Plus, people do not know the importance of acquiring a hearing transcript that gets sealed with the record until they need them later on, which is usually after some negative consequence has already occurred.

 

Libel and Slander. Every defense attorney seeks exoneration for their clients in one form or another as a case allows. What if the case is successful?  Wouldn’t the defendant want evidence that a criminal charge was the result of false accusations, shoddy investigation, and/or bad judicial rulings?  Maybe not, but a lot of times they would. The point is that the individual should have some choice in the expungement. After all, who would believe a defendant, acquitted of child molestation charges, that they were the actual victim of an imperfect system?  

 

Without access to records, someone’s treatment by neighbors, media or employers is left to rumormongering that can spread like wildfire, especially these days in the era of misinformation.  Suddenly, a rumor is relied on rather that fact.  In an unfortunate twist of irony, an expungement seals the truth, not conjecture.

 

Attorney Accountability. Every defense attorney has come across the need to assess a case based on prior records, whether relevant or not. It is an essential part of our due diligence and professional responsibility requirements at the least. I would like to know if I’m telling the truth when I tell a judge my client has no criminal history whatsoever. If it’s not the truthful, am I reportable?  

 

Serving Justice. First, past history of low-level convictions, as well as outright dismissals, often serve as mitigating factors not only for future charges but applications for future licenses and benefits. Every defense practitioner has, as one time or other, argued in favor of a client that a prior matter was dismissed or reduced for various equitable reasons. Under current law, there is no quick way to unseal a record to make this known. 

 

Next, what are other potential chilling effects of the Clean Slate Act? If a low-level conviction now has the certainty of expungement, will the dynamics of plea negotiations be altered? Will the state now consider higher level charges that they know won’t be expunged? With possibility of a record being sealed, are we removing the tool of a reduced charge from a higher-level offense? I have listed a number of communities who need their records accessible, even when charges are dismissed, and who would be harmed if the records don’t remain so. Have the advocates of the Clean Slate Act enumerated situations where dismissed charges, which generally don’t show up on employment and housing checks, are so necessary to expunge that the law doesn’t even ask if the defendant would like them sealed?

 

What Next?  So why is the government removing access to peoples’ own records without even asking them? The bureaucratic impact of informing defendants of expungement is not a reason, because the Act put the burden of accomplishing this task on the BCA and courts without process, funding, or instruction.
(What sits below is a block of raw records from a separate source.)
First-principles data

[MS2] VCo3Zn2 (P4/mmm): electronic density of states near the Fermi level (within about 0.2 eV) = 0.559 states/eV per atom
[DFT (r2SCAN)] In2AgAsS2 (I-4m2), under 1 GPa pressure (remark: without LO-TO splitting): highest phonon wavenumber at q = 0 (without LO–TO splitting) = 301 cm-1
[r²SCAN+rVV10] Bi4SnS7 (P-3m1), [11-20] axis strained uniaxially by +2.4%: lowest ω_opt(Γ) (< 0 if imaginary) = 15.10 cm-1
[DFT-PBEsol] SnGa2MgN4 (Pmm2): Debye temperature (elastic) = 524.5 K
[DFT (r2SCAN)] KRb2TeH (P4/mmm), +3% [100] uniaxial strain, lateral dimensions fixed: calculated minimum vertical band gap = 3.038 eV
[PET-OMat-S (machine-learned potential)] CoMo (P4/mmm), biaxially strained by +2% in the (001) plane: energy difference ΔE with respect to the unstrained lattice = 12.81 meV atom⁻¹, average of the two in-plane principal stresses (tension taken as positive) = 7.655 GPa
[DFT-PBEsol] SrAg4P2 (R-3m): C33 = 104.1 GPa, C44 = 26.08 GPa, Poisson's ratio (Voigt–Reuss–Hill average) = 0.353, polycrystalline P-wave velocity = 3.939 km s⁻¹, transverse elastic wave velocity in the polycrystal = 1.877 km s⁻¹, Debye temperature (elastic) = 235.5 K
[MACE-MPA-0 (machine-learned potential)] Al4Pt2Co (R-3m) (remark: without LO-TO splitting): highest phonon wavenumber at q = 0 (without LO–TO splitting) = 325 cm-1
[r²SCAN-L] NbTa3N4 (P-6m2): average volume per atom = 10.9 Å^3/atom
[hybrid DFT (HSE06)] W2VTa3C3 (P3m1): calculated band gap E_g = 0.00 eV
[HSEsol] zinc blende aluminum nitride, [110] axis strained uniaxially by -1%: calculated band gap E_g = 4.42 eV; vs observed: unstrained AlN (zincblende, F-43m): band gap = 5.4 eV (indirect)
[HSE06+BSE] BaSiP2O8 (C2/m), [010] axis strained uniaxially by -2%: BSE refractive index at 589 nm = 1.727
[DFT-PBEsol] IrAsTe (P213): shear modulus (VRH average) = 96.86 GPa, VRH Young's modulus = 241.4 GPa, C11 = 325.1 GPa, C12 = 74.96 GPa, C44 = 81.56 GPa
[rigid-ion Morse (force field)] ilmenite-type zinc metastannate, [0001] axis strained uniaxially by +1.2%: energy difference ΔE with respect to the unstrained lattice = 1.003 meV atom⁻¹, stress along the uniaxial loading direction (positive for tension) = 2.357 GPa
[hybrid DFT (HSE06)] AuAgCl6 (P312): calculated band gap E_g = 0.78 eV
[PBEsol+DMFT] Co2Sc3Hf (Fmm2): largest persistent d-electron local moment in the paramagnet = 0.049 Bohr magnetons, max. d-shell μ_inst = 1.413 Bohr magnetons, mass enhancement factor = 1.053
[DFT (r2SCAN)] Ni2Sn (Fd-3m) (remark: without LO-TO splitting): highest phonon wavenumber at q = 0 (without LO–TO splitting) = 337 cm-1
[hybrid DFT (HSE06)] Cd2HgBe2Se5 (R3m): average volume per atom = 24.0 Å^3/atom
[DFT-PBEsol] ZnBa2SeO6 (Fm-3m): E_f = -1.85 eV/atom
[hybrid DFT (HSE06)] Zn2SrGeSi (Fmm2): electronic density of states near the Fermi level (within about 0.4 eV) = 0.156 states/eV per atom
[DD-RSH-CAM] H4PbNCl3 (R3): calculated minimum vertical band gap = 4.782 eV
[OFR2] LaPdGe2Si (I4mm), +2% biaxial strain in the (100) plane: electronic density of states near the Fermi level (within about 0.2 eV) = 0.256 states/eV per atom, average of the two in-plane principal stresses (tension taken as positive) = 2.517 GPa
[r²SCAN+SOC] triiron aluminide (Fm-3m), biaxially strained by +1.2% in the (111) plane: net magnetic moment μ = 1.88 μB/atom; vs observed: unstrained Fe3Al (Fm-3m): saturation moment per atom = 1.3 μB
[SevenNet-0 (machine-learned potential)] BaKAuF6 (C2): E_f = -2.34 eV/atom
[Tersoff (force field)] wurtzite beryllia (P6_3mc), under 6 GPa pressure: average volume per atom = 7.2 Å^3/atom; vs observed: BeO (P63mc) at ambient pressure: volume = 6.90 Å³/atom (diffraction)
[MACE-MPA-0 (machine-learned potential)] CuScMg (Cmcm): lowest ω_opt(Γ) (< 0 if imaginary) = 46.23 cm-1
[DFT (LDA)] CaK2Cl4 (C2/m), +2% biaxial (010) strain at constant perpendicular cell length: calculated band gap E_g = 4.83 eV
[AM05] IrFe3Sc2 (R-3m) (remark: doubtful: it includes the strain energy of another functional's geometry): E_f = -0.45 eV/atom
[hybrid DFT (HSE06)] Cs2PoI6 (I4/m), +1.5% biaxial strain in the (001) plane: calculated band gap E_g = 2.02 eV
[DFT (r2SCAN)] Nb4CSb2P (P-3m1): E_f = -0.51 eV/atom
[DFT (LDA)] PbAg2SiS2Se2 (Fmm2): electron band mass = 0.34 m0
[DFT (LDA)] PdNiMnO6 (P312): calculated band gap E_g = 0.40 eV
| compound | system | method | remark | result |
|---|---|---|---|---|
| substitutional Ta on the Li site at the 180° (11-20) domain wall of LiTaO3 (R3c) | the Y wall, charge +4, defect at (0.25, 0.25, 0.25) of the non-polar parent's rhombohedral cell, one defect per 81 Å² of wall | r²SCAN+rVV10 | not checked against measurements; the periodic cell distorts the wall's potential step; uncorrected for its images' field, which can attract the wall | domain-wall binding energy of the defect (positive = bound) 0.042 eV; absolute value of the defect energy difference between the two domains 0.000 eV |
| substitutional Mg_Zr defect at the (010) 180° domain wall of Pca2_1 ZrO2 | with the tetragonal pattern reversed and the polar layers in register, which is locally Pbca, charge -2, defect at (0, 0, 0) of the non-polar parent's cell, one defect per 54 Å² of wall | LDA on r²SCAN+rVV10 geometries | not checked against measurements; uncorrected for its images' field, which can attract the wall | domain-wall binding energy of the defect (positive = bound) 0.035 eV; absolute value of the defect energy difference between the two domains 0.001 eV |
| (Y_Hf, V_O) defect pair at the 180° domain wall parallel to (100) in the polar orthorhombic Pca2₁ phase of HfO2 | with the tetragonal pattern reversed and the polar layers in register, charge +1, defect at (0, 0, 0) and (-0.25, -0.25, 0.25) of the non-polar parent's cell, 3-fold O site, one defect per 51 Å² of wall | PBEsol on r²SCAN+rVV10 geometries | not checked against measurements; the wall slides freely from some places; the wall is held partway through a step, so it depends on the defects' spacing; uncorrected for its images' field, which can attract the wall | domain-wall binding energy of the defect (positive = bound) 1.065 eV |
| substitutional H_O defect at the (010) 180° domain wall of Pca2_1 Hf0.5Zr0.5O2 | with the tetragonal pattern kept and the polar layers in register, cations ordered in planes that alternate along c, charge +1, defect at (0.25, 0.75, 0.25) of the non-polar parent's cell, 3-fold O site, one defect per 53 Å² of wall | PBEsol on r²SCAN+rVV10 geometries | not checked against measurements; uncorrected for its images' field, which can attract the wall | domain-wall binding energy of the defect (positive = bound) 0.051 eV; absolute value of the defect energy difference between the two domains 0.012 eV |
| paired Si_Al and C_N substituents at the 180° DW on (11-20) in wz-AlN | the armchair inversion boundary, charge 0, defect at (0.333, 0.667, 0) and (-0.333, 0.333, 0) of the non-polar parent's cell, one defect per 107 Å² of wall | PBEsol on r²SCAN+rVV10 geometries | not checked against measurements | domain-wall binding energy of the defect (positive = bound) 0.034 eV; absolute value of the defect energy difference between the two domains 0.000 eV |
| substitutional Gd_Hf defect at the (100) 180° domain wall of Pca2_1 HfO2 | with the tetragonal pattern reversed and the polar layers in register, charge -1, defect at (0, 0, 0) of the non-polar parent's cell, one defect per 51 Å² of wall | r²SCAN on r²SCAN+rVV10 geometries | not checked against measurements; uncorrected for its images' field, which can attract the wall | domain-wall binding energy of the defect (positive = bound) 0.220 eV; absolute value of the defect energy difference between the two domains 0.003 eV |
| vacancy–impurity pair (Ga vacancy, O on the N site) at the 180° (10-10) domain wall in wurtzite-phase GaN | the zigzag inversion boundary IDB*, charge -2, defect at (0.333, 0.667, 0) and (-0.333, 0.333, 0) of the non-polar parent's cell, one defect per 99 Å² of wall | r²SCAN on r²SCAN+rVV10 geometries | not checked against measurements; uncorrected for its images' field, which can attract the wall | domain-wall binding energy of the defect (positive = bound) 0.665 eV; absolute value of the defect energy difference between the two domains 0.000 eV |
| substitutional Si_Hf defect at the (010) 180° domain wall of Pca2_1 HfO2 | with the tetragonal pattern reversed and the polar layers in register, which is locally Pbca, charge 0, defect at (0, 0, 0) of the non-polar parent's cell, one defect per 106 Å² of wall | LDA on r²SCAN+rVV10 geometries | not checked against measurements | domain-wall binding energy of the defect (positive = bound) 0.008 eV; absolute value of the defect energy difference between the two domains 0.000 eV |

And yet it is telling that the Clean Slate Act does actually require a number of notifications prior to automatic expungement occurring, such as the victim. So the cost and bureaucratic impact of prior notification is no argument. But at no place is the person most affected, the defendant, asked if they would even like their record sealed.

 

I fear that, in the rush to claim “historical accomplishments” and entranced by a catchily-titled bill, Minnesota policymakers and advocates sacrificed an essential part of the justice system—that people are entitled to their own public records, and that those records can provide just as much benefit to the individual as harm. At bare minimum, one should be allowed input in their own expungement. After all, it’s their record.

 

At minimum, the process could notify a defendant of impending expungement, with an advisory consult an attorney on best options, and allow the opportunity to decline. 

 

Of course, automatic expungement of criminal records will benefit a fair number of people. This article does not rebut the clear benefits to many people. However, professional policy-makers have a duty to create laws that don’t exacerbate problems, particularly for the very people the policy hopes to assist. I think the new Clean Slate Act as it is written will indeed exacerbate problems for as many people as it helps.